Supervised learning with deep neural networks has brought phenomenal advances to many fields of research, but the performance of such systems relies heavily on the quality and quantity of annotated databases tailored to the particular application. It can be prohibitively difficult to manually collect and annotate databases for every task. There is a plethora of data on the internet that is not used in machine learning due to the lack of such annotations. Self-supervised learning allows a model to learn representations using properties inherent in the data itself, such as natural co-occurrence. In this talk, I will introduce recent works on self-supervised learning of audio and speech representations. Recent works demonstrates that phonetic and semantic representations of audio and speech can be learnt from unlabelled audio and video. The learnt representations can be used for downstream tasks such as automatic speech recognition, speaker recognition, face recognition and lip reading. Other noteworthy applications include localizing sound sources in images and separating simultaneous speech from video.  



Joon Son Chung is an assistant professor at the School of Electrical Engineering, KAIST, where he is directing Multimodal AI Lab. Previously, he was a research scientist at Naver Corporation, where he managed the development of speech recognition models for various applications including Clova Note. He received his BA and PhD from the University of Oxford, working with Prof. Andrew Zisserman. He published in top journals including TPAMI and IJCV, and has been the recipient of best paper awards at Interspeech and ACCV. His research interests include speaker recognition, cross-modal learning, visual speech synthesis and audio-visual speech recognition. 






이기복 교수  (연세대학교)
Title: Recent Advances in Self-Supervised Deep Visual Representation Learning


Representation learning is a fundamental task in machine learning as the success of machine learning relies on the quality of representation. Over the last decade, visual representation learning is usually done by supervised learning, taking deep convolutional neural network (CNN) features trained on a labeled large-scale image dataset. However, recent works in self-supervised learning (SSL) suggest that representation learning without labels is effective, often outperforming its supervised counterpart.
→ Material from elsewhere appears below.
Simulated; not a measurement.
{"formula": "GaS", "space_group": "P6_3/mmc", "property": "sound speeds, the Debye temperature, and rough estimates of the thermal conductivity", "method": {"name": "Christoffel's equation for sound, starting from the crystal as relaxed in MS2", "program": "VASP 6.6.1", "run_in": "MS2", "by_quantity": ["Debye temperature, longitudinal speed of sound, transverse speed of sound: MS2, from the elastic constants"], "in_general": "The elastic constants, from strained cells in the ground state's own method, give the speeds and the Debye temperature. Cahill's model gives the conductivity of a glass, and Slack's formula a rough one for the crystal, with no scattering calculated and the anharmonicity guessed from Poisson's ratio. In our test on 51 measured crystals, with r²SCAN's elastic constants, Slack's was typically off by a factor of 2.6, either way. The ground state's own program gives the stresses. Our own scripts fit the elastic constants to them, and apply the published formulas.", "caveats": ["MS2 has no long-range dispersion forces, so any speed that rests on contacts between neutral layers, chains or molecules is unsure."]}, "notes": ["MS2 has no long-range dispersion forces, so any speed that rests on contacts between neutral layers, chains or molecules is unsure."], "caution": "Some of these results are doubtful; see the notes after them.", "structure": {"cell": {"a": 3.581, "c": 16.712}, "sites": [["Ga", "4f", "1/3", "2/3", 0.1768], ["S", "4f", "1/3", "2/3", 0.6122]], "relaxed_in": "MS2", "starting_structure": "a measured one from the Crystallography Open Database"}, "values": {"longitudinal_sound_speed_of_a_polycrystal_in_km/s": 3.0, "shear_sound_speed_of_a_polycrystal_in_km/s": 1.82, "Debye_mean_of_the_sound_speeds_in_km/s": 0.94, "highest_sound_speed_in_any_direction_in_km/s": 5.51, "lowest_sound_speed_in_any_direction_in_km/s": 0.65, "acoustic_impedance_of_a_polycrystal_in_MRayl": 10.9, "Debye_temperature_from_the_elastic_constants_in_K": 99, "least_lattice_thermal_conductivity_at_300_K_by_Cahill's_model_in_W/(m_K)": 0.44, "lattice_thermal_conductivity_at_300_K_by_Slack's_formula_in_W/(m_K)": 0.2}, "notes_on_the_results": {"notes": ["Sound, from the elastic constants by VASP's MS2: in a polycrystal 3.00 km/s lengthwise and 1.82 in shear, from a bulk modulus of 16.6 GPa, a shear modulus of 12.1 GPa and a density of 3.64 g/cm³. Its acoustic impedance is 10.9 MRayl.", "The three waves' speeds in km/s are 5.51, 3.39 and 0.68 along a; 0.68, 0.68 and 0.67 along c. Over all directions they range from 0.65 to 5.51.", "Debye temperature: 99 K, from a mean speed of 0.94 km/s, which is over the single crystal's directions and weights the slowest waves most.", "Cahill's model gives 0.44 W/(m K) at 300 K for the conductivity that its lattice would have as a glass, which is roughly the least that it could have.", "Slack's formula gives 0.22 W/(m K) at 300 K, for 8 atoms in the primitive cell and a Grüneisen parameter of 1.32, which is only guessed from Poisson's ratio, 0.21. No scattering of phonons was calculated. That is under the value for a glass, so one of the two estimates has failed here."]}, "run_times": {"this_calculation": ["The learned potential PET-OMat, finite-difference Hessian to precondition DFT's relaxation, 5 runs (8 atoms): 8 to 10 s each on 4 vCPUs (AMD EPYC), summing to 48 s.", "VASP, MS2 relaxation in a fixed cell for the elastic constants, 5 runs (8 atoms, 128 k-points): from 3.2 min (2 steps) to 16 min (7 steps) on 16 vCPUs, summing to 46 min.", "Together these used 12 vCPU-hours."]}}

In this talk, I will first summarize recent advances in self-supervised representation learning for visual recognition. Then, I will describe their limitations and discuss several ways to improve them.  



Kibok Lee is an assistant professor in the Department of Applied Statistics / Statistics and Data Science at Yonsei University. Previously he worked as an Applied Scientist at Amazon Web Services, Rekognition Team (AWS AI). He received his Ph.D. from the Department of Computer Science and Engineering at the University of Michigan in 2020, advised by Prof. Honglak Lee. His research focuses on machine learning and computer vision, which spans over deep representation learning, out-of-distribution detection, continual lifelong learning, and few-shot learning.